◆ **Work task**
Answer these from the passage on the SiteDataHelper class, which comes first, ahead of the rows:
(a) In which DLL is the actual SiteData web service class implemented?
(b) Which custom class handles all XML modifications for the GetContent and GetChanges methods?
(c) Semantically, how many types of changes are made to the XML?

The thing to note here is that the two methods in the SiteDataHelper helper class create an instance of the SiteData web service class directly (note that this is not a generated proxy class, but the actual web service class implemented in the standard STSSOAP.DLL). The GetContent and GetChanges methods are called on this instance respectively and the string result of the calls is stored in a local variable. The string value that these methods return actually contains the XML with the list schema or list item data (depending on the “ObjectType” parameter being “List” or “Folder”). This XML data is then provided to an instance of the custom ListItemXmlModifier class which handles all XML modifications for both the GetContent and GetChanges methods. Note that for the GetContent method, the XML results are passed for modification only if the “ObjectType” parameter has the “ListItem”, “Folder” or “List” values. I am not going to show the source code of the ListItemXmlModifier class directly in the posting (it is over 700 lines of code) but instead I will briefly explain to you what are the changes in the XML from the GetContent and GetChanges methods that this class implements. The modifications to the XML are actually pretty simple and semantically there are only two types of changes – these correspond to the result XML-s of the GetContent (ObjectType=List) and GetContent (ObjectType=Folder) methods (the result XML of the GetChanges method has a more complex structure but contains the above two fragments (in one or more occurrences) where list and list item changes are available).

◆ **Extracted records**

Relaxed structures from a DFT study of Ge (Fd-3m); in shear on (001) along [100]

They can include metastable forms, forms that only their symmetry keeps from distorting, and reference structures, such as a clean host or a free molecule. Many lattices were held, and may come from another functional.

The crystal (Ge), relaxed in r2SCAN with its shear strain held at 1.4% and its other strains free:
{"group": "C2/c", "cell": {"a": 5.68, "b": 5.68, "c": 3.989, "beta": 134.59}, "sites": [["Ge", "4e", 0, 0.1259, 0.75]]}

The crystal (Ge), relaxed in r2SCAN with its shear strain held at 3.5% and its other strains free:
{"group": "C2/c", "cell": {"a": 5.678, "b": 5.678, "c": 3.948, "beta": 133.94}, "sites": [["Ge", "4e", 0, 0.1272, 0.75]]}

The crystal (Ge), relaxed in r2SCAN with its shear strain held at 7% and its other strains free:
{"group": "C2/c", "cell": {"a": 5.676, "b": 5.671, "c": 3.887, "beta": 132.76}, "sites": [["Ge", "4e", 0, 0.1294, 0.75]]}

The crystal (Ge), relaxed in r2SCAN with its shear strain held at 10.5% and its other strains free:
{"group": "C2/c", "cell": {"a": 5.67, "b": 5.66, "c": 3.83, "beta": 131.48}, "sites": [["Ge", "4e", 0, 0.1316, 0.75]]}

The crystal (Ge), relaxed in r2SCAN with its shear strain held at 14% and its other strains free:
{"group": "C2/c", "cell": {"a": 5.659, "b": 5.645, "c": 3.775, "beta": 130.1}, "sites": [["Ge", "4e", 0, 0.1344, 0.75]]}

The crystal (Ge), relaxed in r2SCAN with its shear strain held at 17.5% and its other strains free:
{"group": "C2/c", "cell": {"a": 5.65, "b": 5.62, "c": 3.723, "beta": 128.7}, "sites": [["Ge", "4e", 0, 0.1376, 0.75]]}

The crystal (Ge), relaxed in r2SCAN with its shear strain held at 21% and its other strains free:
{"group": "C2/c", "cell": {"a": 5.638, "b": 5.592, "c": 3.672, "beta": 127.24}, "sites": [["Ge", "4e", 0, 0.1411, 0.75]]}

The crystal (Ge), relaxed in r2SCAN with its shear strain held at 28% and its other strains free:
{"group": "C2/c", "cell": {"a": 5.615, "b": 5.564, "c": 3.547, "beta": 124.56}, "sites": [["Ge", "4e", 0, 0.1511, 0.75]]}

The crystal (Ge), relaxed in r2SCAN with its shear strain held at 26.25% and its other strains free:
{"group": "C2/c", "cell": {"a": 5.618, "b": 5.569, "c": 3.582, "beta": 125.16}, "sites": [["Ge", "4e", 0, 0.1482, 0.75]]}

The crystal (Ge), relaxed in r2SCAN with its shear strain held at 24.5% and its other strains free:
{"group": "C2/c", "cell": {"a": 5.623, "b": 5.573, "c": 3.615, "beta": 125.82}, "sites": [["Ge", "4e", 0, 0.1455, 0.75]]}

The crystal (Ge), relaxed in r2SCAN with its shear strain held at 23.57% and its other strains free:
{"group": "C2/c", "cell": {"a": 5.625, "b": 5.579, "c": 3.631, "beta": 126.17}, "sites": [["Ge", "4e", 0, 0.1442, 0.75]]}

The crystal (Ge), relaxed in PBEsol with its shear strain held at 1.4% and its other strains free:
{"group": "C2/c", "cell": {"a": 5.675, "b": 5.675, "c": 3.985, "beta": 134.59}, "sites": [["Ge", "4e", 0, 0.1259, 0.75]]}

The crystal (Ge), relaxed in PBEsol with its shear strain held at 3.5% and its other strains free:
{"group": "C2/c", "cell": {"a": 5.673, "b": 5.674, "c": 3.945, "beta": 133.94}, "sites": [["Ge", "4e", 0, 0.1274, 0.75]]}

The crystal (Ge), relaxed in PBEsol with its shear strain held at 7% and its other strains free:
{"group": "C2/c", "cell": {"a": 5.672, "b": 5.666, "c": 3.884, "beta": 132.77}, "sites": [["Ge", "4e", 0, 0.1297, 0.75]]}

The crystal (Ge), relaxed in PBEsol with its shear strain held at 10.5% and its other strains free:
{"group": "C2/c", "cell": {"a": 5.665, "b": 5.652, "c": 3.826, "beta": 131.49}, "sites": [["Ge", "4e", 0, 0.1325, 0.75]]}

The crystal (Ge), relaxed in PBEsol with its shear strain held at 14% and its other strains free:
{"group": "C2/c", "cell": {"a": 5.653, "b": 5.63, "c": 3.769, "beta": 130.14}, "sites": [["Ge", "4e", 0, 0.1358, 0.75]]}

The crystal (Ge), relaxed in PBEsol with its shear strain held at 17.5% and its other strains free:
{"group": "C2/c", "cell": {"a": 5.642, "b": 5.598, "c": 3.714, "beta": 128.75}, "sites": [["Ge", "4e", 0, 0.1395, 0.75]]}

The crystal (Ge), relaxed in PBEsol with its shear strain held at 24.5% and its other strains free:
{"group": "C2/c", "cell": {"a": 5.624, "b": 5.544, "c": 3.592, "beta": 126.11}, "sites": [["Ge", "4e", 0, 0.149, 0.75]]}

The crystal (Ge), relaxed in PBEsol with its shear strain held at 22.75% and its other strains free:
{"group": "C2/c", "cell": {"a": 5.625, "b": 5.552, "c": 3.625, "beta": 126.7}, "sites": [["Ge", "4e", 0, 0.1462, 0.75]]}

The crystal (Ge), relaxed in PBEsol with its shear strain held at 21% and its other strains free:
{"group": "C2/c", "cell": {"a": 5.631, "b": 5.567, "c": 3.658, "beta": 127.35}, "sites": [["Ge", "4e", 0, 0.1436, 0.75]]}

The crystal (Ge), relaxed in RPBE with its shear strain held at 1.4% and its other strains free:
{"group": "C2/c", "cell": {"a": 5.816, "b": 5.816, "c": 4.084, "beta": 134.59}, "sites": [["Ge", "4e", 0, 0.1258, 0.75]]}

The crystal (Ge), relaxed in RPBE with its shear strain held at 3.5% and its other strains free:
{"group": "C2/c", "cell": {"a": 5.815, "b": 5.815, "c": 4.043, "beta": 133.94}, "sites": [["Ge", "4e", 0, 0.1272, 0.75]]}

The crystal (Ge), relaxed in RPBE with its shear strain held at 7% and its other strains free:
{"group": "C2/c", "cell": {"a": 5.812, "b": 5.811, "c": 3.979, "beta": 132.77}, "sites": [["Ge", "4e", 0, 0.1293, 0.75]]}

The crystal (Ge), relaxed in RPBE with its shear strain held at 10.5% and its other strains free:
{"group": "C2/c", "cell": {"a": 5.804, "b": 5.807, "c": 3.92, "beta": 131.48}, "sites": [["Ge", "4e", 0, 0.1317, 0.75]]}

The crystal (Ge), relaxed in RPBE with its shear strain held at 14% and its other strains free:
{"group": "C2/c", "cell": {"a": 5.793, "b": 5.799, "c": 3.865, "beta": 130.09}, "sites": [["Ge", "4e", 0, 0.1341, 0.75]]}

The crystal (Ge), relaxed in RPBE with its shear strain held at 17.5% and its other strains free:
{"group": "C2/c", "cell": {"a": 5.771, "b": 5.787, "c": 3.81, "beta": 128.59}, "sites": [["Ge", "4e", 0, 0.1367, 0.75]]}

The crystal (Ge), relaxed in RPBE with its shear strain held at 21% and its other strains free:
{"group": "C2/c", "cell": {"a": 5.752, "b": 5.773, "c": 3.755, "beta": 127.1}, "sites": [["Ge", "4e", 0, 0.1402, 0.75]]}

The crystal (Ge), relaxed in RPBE with its shear strain held at 24.5% and its other strains free:
{"group": "C2/c", "cell": {"a": 5.733, "b": 5.762, "c": 3.692, "beta": 125.69}, "sites": [["Ge", "4e", 0, 0.1449, 0.75]]}

The crystal (Ge), relaxed in RPBE with its shear strain held at 28% and its other strains free:
{"group": "C2/c", "cell": {"a": 5.723, "b": 5.764, "c": 3.613, "beta": 124.51}, "sites": [["Ge", "4e", 0, 0.1509, 0.75]]}

The crystal (Ge), relaxed in RPBE with its shear strain held at 22.19% and its other strains free:
{"group": "C2/c", "cell": {"a": 5.745, "b": 5.768, "c": 3.734, "beta": 126.61}, "sites": [["Ge", "4e", 0, 0.1418, 0.75]]}

Relaxed point defects in NiRh3O8 (Pmmm)

Each is one defect in a periodic cell, named by the atoms that it adds and removes. Nearby atoms may have rearranged, and its site needn't be the most stable one. Unless it was free, the lattice is the bulk crystal's, which may come from another functional.

One O vacancy (Ni18O143Rh54, net moment 2.2 μB), relaxed in r2SCAN:
215
Lattice="0 0 -9.1673 0 -12.5341 -9.1673 -18.8684 0 -18.3347" pbc="T T T"
O -18.861 -10.663 -35.141
O -17.739 -12.494 -33.572
Ni -15.854 -12.53 -33.615
O -15.784 -11.327 -32.086
O -18.863 -8.146 -32.086
O -17.739 -12.494 -30.6
Ni -15.854 -12.53 -30.556
O -16.959 -9.409 -30.558
O -17.691 -6.263 -30.557
O -15.822 -11.338 -29.004
O -18.861 -10.663 -29.03
O -12.603 -10.628 -29.032
Rh -15.751 -9.394 -29.029
O -18.861 -8.147 -29.03
O -15.799 -7.47 -29.031
O -16.965 -9.395 -27.502
O -14.527 -9.398 -27.502
Rh -12.602 -9.412 -27.502
O -17.689 -6.262 -27.502
Ni -15.829 -6.26 -27.502
O -16.961 -3.179 -27.502
O -15.822 -11.338 -26
O -9.429 -11.325 -25.973
O -12.603 -10.628 -25.972
Rh -15.751 -9.394 -25.975
O -12.603 -8.193 -25.974
O -18.861 -8.147 -25.974
O -15.799 -7.47 -25.973
Rh -12.67 -6.277 -25.974
O -15.768 -5.061 -25.971
Rh -15.745 -3.128 -25.977
O -18.803 -1.869 -25.977
O -14.523 -3.095 -24.452
O -16.959 -9.409 -24.446
O -14.527 -9.4 -24.45
Rh -12.603 -9.412 -24.446
O -10.669 -9.408 -24.445
O -17.691 -6.263 -24.447
Ni -15.83 -6.26 -24.445
O -13.913 -6.288 -24.446
O -11.405 -6.273 -24.446
O -16.953 -3.15 -24.446
Rh -18.864 -3.136 -24.448
Rh -6.207 -12.533 -22.918
O -9.428 -11.323 -22.918
O -12.624 -10.63 -22.918
O -6.258 -10.618 -22.918
Rh -15.746 -9.399 -22.918
Rh -9.436 -9.402 -22.918
O -12.606 -8.192 -22.918
O -15.806 -7.471 -22.918
O -9.436 -7.485 -22.918
Rh -12.671 -6.276 -22.918
O -15.776 -5.057 -22.918
O -12.626 -4.361 -22.918
Rh -15.743 -3.122 -22.918
O -18.849 -1.888 -22.918
O -15.82 -1.2 -22.918
O -4.968 -12.532 -21.384
O -14.527 -9.4 -21.387
Rh -12.603 -9.412 -21.391
O -10.669 -9.408 -21.392
O -8.204 -9.403 -21.39
Rh -6.273 -9.401 -21.39
Ni -15.83 -6.26 -21.391
O -13.913 -6.288 -21.391
O -11.405 -6.273 -21.391
Rh -9.435 -6.271 -21.39
O -16.953 -3.15 -21.39
Rh -18.864 -3.136 -21.388
O -14.523 -3.095 -21.384
Rh -12.599 -3.144 -21.39
O -10.666 -3.146 -21.392
O -13.918 -0.029 -21.374
Rh -6.201 -12.533 -19.857
O -9.429 -11.325 -19.864
O -3.07 -11.313 -19.876
O -6.258 -10.618 -19.861
Rh -9.437 -9.403 -19.863
O -12.603 -8.193 -19.863
O -6.271 -8.182 -19.863
O -9.436 -7.485 -19.863
Rh -12.67 -6.277 -19.863
O -15.768 -5.061 -19.866
O -9.435 -5.058 -19.863
O -12.621 -4.362 -19.863
Rh -15.745 -3.128 -19.86
Rh -9.433 -3.137 -19.863
O -18.803 -1.869 -19.86
O -12.579 -1.926 -19.863
Rh -12.633 -0.01 -19.868
O -15.906 -1.195 -19.825
Ni -3.007 -12.514 -18.335
O -10.669 -9.407 -18.335
O -8.204 -9.403 -18.335
Rh -6.271 -9.401 -18.335
O -4.349 -9.387 -18.335
O -13.913 -6.287 -18.335
O -11.405 -6.272 -18.335
Rh -9.434 -6.271 -18.335
O -7.464 -6.266 -18.335
O -4.954 -6.27 -18.335
O -14.523 -3.103 -18.335
Rh -12.596 -3.144 -18.335
O -10.664 -3.146 -18.335
O -8.201 -3.14 -18.335
Ni -15.696 -0.001 -18.335
O -13.823 -0.015 -18.335
O -11.371 -0.004 -18.335
Rh -6.201 -12.533 -16.813
O -3.07 -11.313 -16.793
O -6.258 -10.618 -16.808
Rh -9.437 -9.403 -16.807
Rh -3.128 -9.383 -16.805
O -6.271 -8.182 -16.807
O -9.436 -7.485 -16.807
O -3.073 -7.456 -16.812
Rh -6.199 -6.266 -16.807
O -9.435 -5.058 -16.807
O -12.621 -4.362 -16.807
O -6.253 -4.352 -16.807
Rh -9.433 -3.137 -16.807
O -12.579 -1.926 -16.806
O -15.906 -1.195 -16.844
O -9.428 -1.219 -16.805
Rh -12.633 -0.01 -16.802
O -4.968 -12.532 -15.285
Ni -3.08 -12.513 -15.258
O -8.204 -9.403 -15.279
Rh -6.273 -9.401 -15.279
O -4.35 -9.37 -15.279
O -1.916 -9.385 -15.279
Rh -0.002 -9.393 -15.282
Rh -9.435 -6.271 -15.279
O -7.465 -6.266 -15.279
O -4.955 -6.27 -15.279
Ni -3.036 -6.246 -15.282
Rh -12.599 -3.144 -15.279
O -10.666 -3.146 -15.278
O -8.201 -3.139 -15.279
Rh -6.269 -3.135 -15.279
O -4.346 -3.125 -15.28
O -13.918 -0.029 -15.295
O -11.398 -0.004 -15.263
Rh -9.429 -0.004 -15.276
O -7.465 0.001 -15.28
Ni -0.043 -12.527 -13.751
O -3.122 -11.31 -13.751
O -0.046 -10.644 -13.751
Rh -3.13 -9.371 -13.751
O -6.272 -8.182 -13.751
O -3.071 -7.454 -13.751
Rh -6.199 -6.266 -13.751
O -9.435 -5.058 -13.751
O -3.066 -5.047 -13.751
O -6.255 -4.352 -13.751
Rh -9.433 -3.138 -13.751
Rh -3.125 -3.119 -13.751
O -12.598 -1.925 -13.751
O -6.269 -1.916 -13.751
O -9.427 -1.22 -13.751
Rh -12.677 -0.011 -13.751
Ni -3.08 -12.513 -12.244
O -4.35 -9.37 -12.223
O -1.916 -9.385 -12.223
Rh -0.002 -9.393 -12.22
O -7.465 -6.266 -12.223
O -4.955 -6.27 -12.223
O -1.176 -6.288 -12.222
Ni -3.036 -6.246 -12.22
O -8.201 -3.139 -12.223
Rh -6.269 -3.135 -12.223
O -4.346 -3.125 -12.223
O -1.91 -3.111 -12.223
O -11.398 -0.004 -12.239
Rh -9.429 -0.004 -12.226
O -7.465 0.001 -12.222
Rh -3.128 -9.383 -10.697
O -3.073 -7.456 -10.69
Rh -6.199 -6.266 -10.695
Ni 0.001 -6.262 -10.696
O -3.072 -5.044 -10.689
O -6.253 -4.352 -10.695
O -0.023 -4.385 -10.696
Rh -3.125 -3.108 -10.697
O -6.268 -1.916 -10.694
O -9.428 -1.219 -10.697
O -3.067 -1.187 -10.707
O -1.918 -9.397 -9.167
Rh -0.01 -9.395 -9.167
O -1.176 -6.291 -9.167
Ni -3.034 -6.247 -9.167
Rh -6.268 -3.135 -9.167
O -4.345 -3.107 -9.167
O -1.913 -3.097 -9.167
Rh -0.007 -3.136 -9.167
Rh -9.421 -0.004 -9.167
O -7.46 -0.001 -9.167
O -4.958 -0.001 -9.167
O -1.072 -0.013 -9.167
Ni 0.001 -6.262 -7.639
O -3.072 -5.044 -7.645
O -0.023 -4.385 -7.639
Rh -3.125 -3.108 -7.638
O -6.268 -1.916 -7.64
O -3.067 -1.187 -7.627
Ni -0.088 0.001 -7.549
O -1.176 -6.288 -6.113
O -1.91 -3.111 -6.111
O -1.253 -0.081 -6.034
Ni 0 -6.263 -4.584
O -0.016 -4.384 -4.584
O -3.154 -1.193 -4.584
O -1.253 -0.081 -3.134
Ni -0.088 0.001 -1.618

Relaxed surfaces of LiCd4GaHg2 (I4/mcm)

Miller indices refer to the conventional cell with roughly a = 11.1 Å, c = 5.5 Å. A slab's termination, or an adsorbate's site, needn't be the most stable one. Unless it was free, the lattice is the bulk crystal's, which may come from another functional.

◆ **Task solution**
(a) The standard STSSOAP.DLL
(b) ListItemXmlModifier
(c) Two